### TASK OBJECTIVE
Please list all the rules for recording data that the passage on photon entanglement gives from Table 1, with the value to record in each case.

*** PASSAGE SHOWN Section Begins ***

It is not at all true that “entanglement is real.” There has been a strong element of exaggeration in those experiments. Nobody has ever shown that a particular pair of photons is entangled—a photon is much too fragile, and is easily overshadowed by “noise” in the system. Instead, physicists work with a large number of photons and, based on the statistical result, they claim that this proves that a particular pair of photons is entangled. I maintain that it proves nothing of the sort.
In order to illustrate entanglement, I resort to a fairly common device: We follow a particular pair of photons that are labeled Alice and Bob, respectively, from the time they are launched to their ultimate end when they are absorbed. To bring this “down to earth,” the photons are launched as missiles in Anchorage, Alaska (the midway point), and land in airports in New York and Tokyo. The setup, meant to imitate that of a physics experiment, is depicted in Fig. 1. (This view of the airports looks threatening, but it is not more complicated than the actual plan views depicted in the airplane magazines.)
At Anchorage, the two missiles are simultaneously launched in exactly opposite directions, ALC toward Tokyo, and BOB headed for New York. (ALC is, of course, an abbreviation for Alice.) The landing strips or gates, in Tokyo and New York, can accept any launch angle between 0° and 30° ; the angle L = 16° is shown in Fig. 1(a). Angles are measured with respect to the horizontal line joining the three cities.
A pair of Alice and Bob missiles is launched every 15 minutes (so the airports know when they will arrive, but in the physics experiment the photons are launched at random intervals that are not in the control of the researcher). But—and this is very important—the launch angle L is random, anywhere between 0° and 30° . To add to this Alice-in-Wonderland scenario, the fully automated airports can afford only one surveillance camera each (that part of this narrative may be real): The A camera in Tokyo is stationary, but it can survey any landing between 0° and 15° ; similarly, the B camera in New York has a 15° aperture, but it is randomly rotated (preferably by a physicist, to prevent cheating) between difference angles D = 0° and D = 15°.
The angle D = 2.5° is depicted in Fig. 1(a). The B camera located at D = 0° is illustrated in Fig. 1(b); the other extreme, with B camera located at D = 15° , is shown in Fig. 1(c).
The rules with regard to recording data are given in Table 1.
If A camera sees ALC, and B camera sees BOB, record 1.
If A camera doesn’t see ALC, and B camera doesn’t see BOB, record 1.
If A camera sees ALC, but B camera doesn’t see BOB, record 0.
If A camera doesn’t see ALC, but B camera sees BOB, record 0.
In other words, according to Table 1, if the cameras agree, then we have a perfect match, so record 1. If Alice and Bob don’t show up at their respective cameras, that is also a perfect match, so record 1. But if Alice shows up while Bob doesn’t, or vice versa, there is no match, so record 0.
In Fig. 1(a), where L = 16° and D = 2.5° , it is obvious that A camera doesn’t see Alice, but B camera does see Bob, so there is no match. We record 0 (row 4 in Table 1.)

*** PASSAGE SHOWN Section Ends ***
*** ENTRIES PROVIDED Section Begins ***

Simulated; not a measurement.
{"formula": "BiTaW2O10", "space_group": "Amm2", "property": "relaxed structure and formation energy", "method": {"name": "r²SCAN", "program": "dft", "known_error": "On oxides and halides in our tests, it missed measured formation enthalpies by 0.07 eV per atom and volumes by 1% on average. Its competing phases and elements may have used any of our builds. Put on one zero, their energies agreed within 0.13 meV per atom in nine of ten, but about one magnetic run in fifty ended in another state."}, "notes": ["A learned potential took the relaxation's first steps, and DFT finished it. No distortion of lower symmetry was looked for, except any that an order of spins or orbitals brings, so the crystal may be unstable against one.", "The values with spin–orbit coupling rest on a further run, with no atom moved. All the others leave it out. In our tests on four compounds of Pb, formation energies lay 0.12 eV per atom below measured enthalpies on average without the coupling, and 0.03 below with it.", "The hull is built from a list of measured and predicted phases of these elements, in the same method. Most of those were relaxed by a learned potential and then loosely by DFT, which in a few left the potential's cell as it was.", "In our tests the cohesive energies of 22 transition metals missed by 0.4 eV per atom on average, and a compound carries its elements' errors in proportion.", "Without spin–orbit coupling, which lowers free atoms of Tl, Pb, Bi and Po, the cohesive energy is too high.", "A label such as O1 counts that element's sites, in the structure's order.", "Our list of phases has no other structure of this formula, so none was compared.", "The relaxed crystal is itself among the listed phases, one from the Materials Project.", "The gap in r²SCAN is typically 20 to 30% too narrow, by our tests."], "structure": {"cell": {"a": 3.77, "b": 12.885, "c": 7.786}, "sites": [["Bi", "2a", 0, 0, 0], ["Ta", "2a", 0, 0, 0.4768], ["W", "4d", 0, 0.2454, 0.7435], ["O", "2b", 0.5, 0, 0.4343], ["O", "2b", 0.5, 0, 0.8745], ["O", "4d", 0, 0.1128, 0.2775], ["O", "4d", 0, 0.1126, 0.636], ["O", "4d", 0, 0.2017, 0.9607], ["O", "4e", 0.5, 0.2521, 0.2127]], "relaxed_in": "r²SCAN", "before_relaxation": {"source": "a calculated one from the Alexandria database", "space_group": "Amm2", "cell": {"a": 3.861, "b": 13.18, "c": 7.666}, "sites": [["Bi", "2a", 0, 0, 0], ["Ta", "2a", 0, 0, 0.4766], ["W", "4d", 0, 0.2488, 0.728], ["O", "2b", 0.5, 0, 0.4477], ["O", "2b", 0.5, 0, 0.8794], ["O", "4d", 0, 0.1088, 0.2759], ["O", "4d", 0, 0.1119, 0.642], ["O", "4d", 0, 0.2074, 0.9649], ["O", "4e", 0.5, 0.2496, 0.2149]]}}, "values": {"formation_energy_eV_per_atom": -2.26, "energy_above_hull_meV_per_atom": 101, "cohesive_energy_eV_per_atom": 6.16, "band_gap_eV": 1.2, "gap_is_direct": false, "least_direct_gap_eV": 1.57, "density_g_per_cm3": 8.06, "volume_Å3_per_atom": 13.51, "magnetic_order": "none", "formation_energy_with_spin_orbit_eV_per_atom": -2.22, "band_gap_with_spin_orbit_eV": 1.24, "least_direct_gap_with_spin_orbit_eV": 1.63, "dimensions_of_bonding": 3, "is_polar": true, "nearest_neighbours_Å": {"W–O": 1.78, "Ta–O": 1.91, "Bi–O": 2.12}, "neighbours": {"Bi": "6 O (2 at 2.12, 2 at 2.60 and 2 at 2.62 Å, the nearest two 125° apart)", "Ta": "6 O (4 at 1.91 and 2 at 2.13 Å) [TaO₆ octahedron, uneven bonds, angles 83 to 99°]", "W": "6 O (5 at 1.78 to 1.91 and 1 at 2.30 Å) [WO₆ octahedron, uneven bonds, angles 81 to 100°]", "O1": "2 Ta at 1.91 Å (160° apart)", "O2": "2 Bi at 2.12 Å (125° apart)", "O3": "1 W at 1.85 Å, 1 Ta at 2.13 Å (W–O–Ta 141°) and 1 Bi at 2.60 Å", "O4": "1 W at 1.91 Å and 1 Ta at 1.91 Å (W–O–Ta 166°)", "O5": "2 W at 1.78 and 2.30 Å (144° apart) and 1 Bi at 2.62 Å", "O6": "2 W at 1.90 Å (165° apart)"}, "shortest_distances_of_other_pairs_Å": {"Bi–Ta": 3.71, "Bi–W": 3.74, "Ta–W": 3.75, "Bi–Bi": 3.77, "Ta–Ta": 3.77, "W–W": 3.77}, "lowest_mixture_of_other_formulas": [{"formula": "Bi2W2O9", "space_group": "Pbcn", "share_of_atoms": 0.398, "formation_energy_eV_per_atom": -1.993, "structure_is_from": "the Materials Project"}, {"formula": "WO3", "space_group": "Pbcn", "share_of_atoms": 0.327, "formation_energy_eV_per_atom": -2.313, "structure_is_from": "the Materials Project"}, {"formula": "BiTa7O19", "space_group": "P-6c2", "share_of_atoms": 0.276, "formation_energy_eV_per_atom": -2.953, "structure_is_from": "the Materials Project"}], "energy_above_that_mixture_meV_per_atom": 101}, "measured": ["Measured on BiTaW2O10 (P-62m): density 8300 kg/m³.", "Measured on BiTaW2O10 (P-62m): density 8.3 g/cm³."], "notes_on_the_results": {"notes": ["Through its 6 O, Bi shares edges with 1 Ta and 2 W, and corners with 2 Bi (Bi–O–Bi 125°) and 2 W. Through its 6 O, Ta shares an edge with 1 Bi, and corners with 2 Ta (Ta–O–Ta 160°) and 4 W. Through its 6 O, W shares an edge with 1 Bi, and corners with 1 Bi, 2 Ta and 4 W (W–O–W 144 to 165°).", "The formation energy is relative to rhombohedral Bi, bcc Ta, bcc W and O₂ molecules.", "No moments survive from a start with parallel spins.", "The band gap is indirect, from a point near k = (0.25, 1, 0) to Γ. The least direct gap lies at Γ. Here k is in the reciprocal axes of the conventional cell."]}, "run_times": {"relaxation_and_ground_state": ["The learned potential PET-MAD, first guess at the structure, which DFT may not use (14 atoms): 15 s on 4 vCPUs (AMD EPYC).", "r²SCAN single point, 2 runs (14 atoms): 8 s (32 k-points) and 18 s (54 k-points, spin-polarised) on 4 vCPUs (AMD EPYC).", "r²SCAN relaxation, 2 runs (14 atoms, 54 k-points): 20 s (5 steps) and 28 s (7 steps) on 4 vCPUs (AMD EPYC).", "r²SCAN relaxation (14 atoms, 224 k-points, 2 steps): 11 s on 16 vCPUs (AMD EPYC).", "r²SCAN single point with band energies, 2 runs (14 atoms, 54 k-points): 16 s (bands at 18 k-points) and 19 s (bands at 76 k-points) on 4 vCPUs (AMD EPYC).", "r²SCAN+SOC single point with band energies (14 atoms, 32 k-points, bands at 12 k-points): 10 s on 16 vCPUs (AMD EPYC).", "Together these used 14 vCPU-minutes."]}}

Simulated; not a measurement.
{"formula": "C14H16N2S", "space_group": "P-1", "property": "effective masses", "method": {"name": "r²SCAN+rVV10 without spin–orbit coupling or phonons, as the bare bands' conductivity masses, averaged over each edge's carriers at 300 K", "program": "The DFT code and BoltzTraP2 26.3.1"}, "notes": ["A carrier's mass is the harmonic mean over directions.", "The distance to the next band is the least at one k-point, among the states within 0.1 eV of the edge.", "Values are capped at 50 mₑ. A heavier mass is only rough, and the interpolation's noise can make it far too light.", "Coordinates of k are in the reciprocal axes of the conventional cell.", "The remaining notes are on the crystal's structure and ground state.", "In a crystal of molecules, the gap in r²SCAN+rVV10 was typically 35 to 45% narrower than by G₀W₀ in our tests."], "structure": {"cell": {"a": 5.672, "b": 10.254, "c": 11.731, "alpha": 64.99, "beta": 78.19, "gamma": 88.48}, "sites": [["C", "2i", 0.0185, 0.3933, 0.363], ["C", "2i", 0.0018, 0.826, 0.8845], ["C", "2i", 0.0161, 0.0367, 0.6626], ["C", "2i", 0.0422, 0.2991, 0.3045], ["C", "2i", 0.1253, 0.897, 0.7387], ["C", "2i", 0.1477, 0.7996, 0.6711], ["C", "2i", 0.1957, 0.6102, 0.5524], ["C", "2i", 0.2102, 0.8927, 0.9146], ["C", "2i", 0.3274, 0.7983, 0.0206], ["C", "2i", 0.3606, 0.8028, 0.5853], ["C", "2i", 0.3572, 0.9282, 0.7764], ["C", "2i", 0.3851, 0.7091, 0.5265], ["C", "2i", 0.3831, 0.8332, 0.1121], ["C", "2i", 0.4693, 0.3931, 0.8867], ["H", "2i", 0.0006, 0.7084, 0.9262], ["H", "2i", 0.003, 0.1091, 0.7102], ["H", "2i", 0.1268, 0.0933, 0.5656], ["H", "2i", 0.1798, 0.1436, 0.0885], ["H", "2i", 0.164, 0.9847, 0.3474], ["H", "2i", 0.1666, 0.471, 0.3405], ["H", "2i", 0.2083, 0.3057, 0.2364], ["H", "2i", 0.161, 0.9907, 0.9264], ["H", "2i", 0.2162, 0.5359, 0.5078], ["H", "2i", 0.2589, 0.5534, 0.7993], ["H", "2i", 0.3471, 0.93, 0.1255], ["H", "2i", 0.3737, 0.5708, 0.9204], ["H", "2i", 0.4443, 0.0367, 0.7206], ["H", "2i", 0.5116, 0.8767, 0.5673], ["H", "2i", 0.4906, 0.849, 0.7783], ["H", "2i", 0.4462, 0.2884, 0.5381], ["N", "2i", 0.3678, 0.5188, 0.8626], ["N", "2i", 0.408, 0.6691, 0.0229], ["S", "2i", 0.4507, 0.2976, 0.7947]], "relaxed_in": "r²SCAN+rVV10", "starting_structure": "a measured one from the Crystallography Open Database"}, "values": {"electron_mass_mₑ": 4.4, "electron_masses_by_direction_mₑ": {"along a": 1.5, "at 8° from b": "over 50", "at 8° from the normal to the ab plane": "over 50"}, "electron_density_of_states_mass_mₑ": 8.7, "effective_density_of_conduction_states_at_300_K_per_cm3": 6.5e+20, "conduction_bottom_at": "near k = (0.05, −0.08, 0)", "distance_to_the_next_conduction_band_eV": 0.0, "hole_mass_mₑ": 6.6, "hole_masses_by_direction_mₑ": {"at 14° from b": 3.3, "at 16° from a": 6.5, "normal to the ab plane": "over 50"}, "hole_density_of_states_mass_mₑ": 6.4, "effective_density_of_valence_states_at_300_K_per_cm3": 4e+20, "valence_top_at": "zone-boundary point k = (0.5, 0, 0)", "distance_to_the_next_valence_band_eV": 0.15}, "ground_state": {"method": "r²SCAN+rVV10", "program": "dft", "energy_above_hull_meV_per_atom": 170, "magnetic_order": "none"}, "notes_on_the_results": {"notes": ["Electrons, whose edge lies at a point near k = (0.05, −0.08, 0): 1.53 mₑ along a, 50 at 8° from b and 100 at 8° from the normal to the ab plane, with a harmonic mean of 4.40. Their density-of-states mass, with all bands and valleys, is 8.74 mₑ. At the edge's own wavevector, the next band lies 0.03 eV higher. Among the states within 0.1 eV of the edge, that vertical distance falls to zero.", "Holes, whose edge lies at the zone-boundary point k = (0.5, 0, 0): 3.31 mₑ at 14° from b, 6.54 at 16° from a and 710 normal to the ab plane, with a harmonic mean of 6.57. Their density-of-states mass, with all bands and valleys, is 6.36 mₑ. At the edge's own wavevector, the next band lies 0.29 eV lower. Among the states within 0.1 eV of the edge, that vertical distance falls to about 0.15 eV.", "The remaining notes are on the crystal's structure and ground state.", "Its volume ends 8% smaller than in the measured structure from which it began. The calculation leaves out thermal and zero-point expansion."], "on_the_method": {"known_error": "We have no test on crystals of molecules or on bands as narrow as its electrons' and holes', whose masses depend strongly on the functional, and whose real carriers often hop as small polarons."}}, "run_times": {"this_property": ["r²SCAN+rVV10 single point with band energies, 6 runs (66 atoms, 16 k-points): from 5 s (bands at 1 k-point) to 36 s (bands at 320 k-points) on 16 vCPUs, summing to 2.4 min.", "BoltzTraP2, band interpolation and Boltzmann transport (66 atoms, 6 bands, 566 irreducible k-points): 6 s on 4 vCPUs (AMD EPYC).", "Together these used 39 vCPU-minutes."]}}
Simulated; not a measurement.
{"formula": "PbCrPa2O8", "space_group": "Cmmm", "property": "magnetic ordering temperature, exchange couplings and magnons", "method": {"name": "r²SCAN fit to collinear orders' energies, with a classical Monte Carlo", "program": "The DFT code and UppASD 6.0.2", "known_error": "On insulators in our tests, it came within a quarter of the measured ordering temperature for 8 of 17, and was mostly too high."}, "notes": ["These values belong to the calculated collinear order, which may well not be the real one, and another order would have others.", "The couplings are from the energies of collinear orders, with the relaxed crystal held. 12 runs were made, in cells of up to 48 atoms. The k-meshes have 24 to 54 points.", "The Curie–Weiss temperature is much rougher than an ordering temperature, and can have the wrong sign where couplings compete.", "With the same couplings, quantum spins S would have mean-field and Curie–Weiss temperatures (S + 1)/S times as large as these classical ones.", "For Cr, Mn, Fe and Ni, r²SCAN's couplings are about 1.2 to 2.2 times too strong (judging by Alaei et al., arXiv:2504.15764). Classical spins order too low, which partly hides that in the temperature.", "The values leave out spin–orbit coupling.", "The remaining notes are on the crystal's structure and ground state.", "Few compounds of Pa have been made, so a missing competing phase is likelier than usual.", "r²SCAN can choose the wrong magnetic order, or give one to a crystal that really has none."], "caution": "Some of these results are doubtful; see the notes after them.", "values": {"neel_temperature_K": null}, "structure": {"cell": {"a": 6.866, "b": 7.015, "c": 7.051}, "sites": [["Pb", "2a", 0, 0, 0], ["Cr", "2d", 0, 0, 0.5], ["Pa", "4l", 0, 0.5, 0.2596], ["O", "4i", 0, 0.3235, 0], ["O", "4j", 0, 0.2973, 0.5], ["O", "8o", 0.1913, 0, 0.2903]], "relaxed_in": "r²SCAN", "starting_structure": "a calculated one from the Alexandria database"}, "ground_state": {"method": "r²SCAN", "program": "dft", "energy_above_hull_meV_per_atom": 185, "magnetic_order": "antiferromagnetic"}, "notes_on_the_results": {"notes": ["The fit is too poor for any of the figures below to be given as a value. Such a misfit comes from couplings of more than two spins, from orbitals that are filled differently in different orders, or from longer couplings than could be fitted.", "They are fitted to E = −Σ J e·e over pairs of unit vectors, so a positive J favours parallel spins. There are 4 couplings, out to 8.6 Å, which take in those of longer bonds. Of the couplings, 2 are too small to tell from none, and taken as none. The fit has no separate term for one bond within that reach, at 7.01 Å, so its coupling is either missing or taken in by others. The fit misses the energies by 6.4 meV per spin, where those energies span 100 meV per spin. The spins are Cr 2.1 μB, by the orders' net moments.", "The chief couplings in meV, each with the first atom's number of such neighbours and how their spins lie: Cr–Cr −4.3 (4 at 4.91 Å, half opposed), +44.4 (2 at 7.05 Å, parallel).", "All of one atom's couplings add up to: Cr +88.9 meV. In such a sum each counts as positive where it favours this order. In the model, parallel spins lie 8.6 meV per spin above this order, with the structure held.", "Cooled in UppASD, the model ends in another collinear order, 8.6 meV per spin below this order. That gain is 16.2% of the cooled state's energy. In that state the Cr–Cr pairs at 4.91 Å that are parallel in this order have a mean cosine of −1.00. The gain is under twice what the fit misses its own energies by, so it doesn't show which state is really lower.", "In a classical Monte Carlo (UppASD) the cooled state orders at 197 K, against 410 K in mean field. That state isn't the collinear order that was calculated. The Curie–Weiss temperature is +277 K for these classical spins.", "The remaining notes are on the crystal's structure and ground state.", "The ground state's band edges weren't searched for again with spin–orbit coupling, so its gap with that may be too wide.", "Without a U, the gap in r²SCAN of a compound with moments on an open d shell can be several times too narrow."]}, "run_times": {"this_property": ["r²SCAN single point, 8 runs (spin-polarised): from 16 s (24 atoms, 54 k-points) to 49 s (48 atoms, 24 k-points) on 16 vCPUs (Intel Xeon), summing to 3.2 min.", "r²SCAN single point, 4 runs (24 atoms, spin-polarised): from 21 s (48 k-points) to 31 s (50 k-points) on 4 vCPUs (AMD EPYC), summing to 1.7 min.", "UppASD, classical Heisenberg Monte Carlo temperature scan with the model's ground state (4 spins and 12 couplings per cell, supercells of some thousands of spins): 43 s on 16 vCPUs (AMD EPYC).", "Together these used 69 vCPU-minutes."]}}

*** ENTRIES PROVIDED Section Ends ***

### TASK OUTPUT
- If A camera sees ALC, and B camera sees BOB, record 1.
- If A camera doesn't see ALC, and B camera doesn't see BOB, record 1.
- If A camera sees ALC, but B camera doesn't see BOB, record 0.
- If A camera doesn't see ALC, but B camera sees BOB, record 0.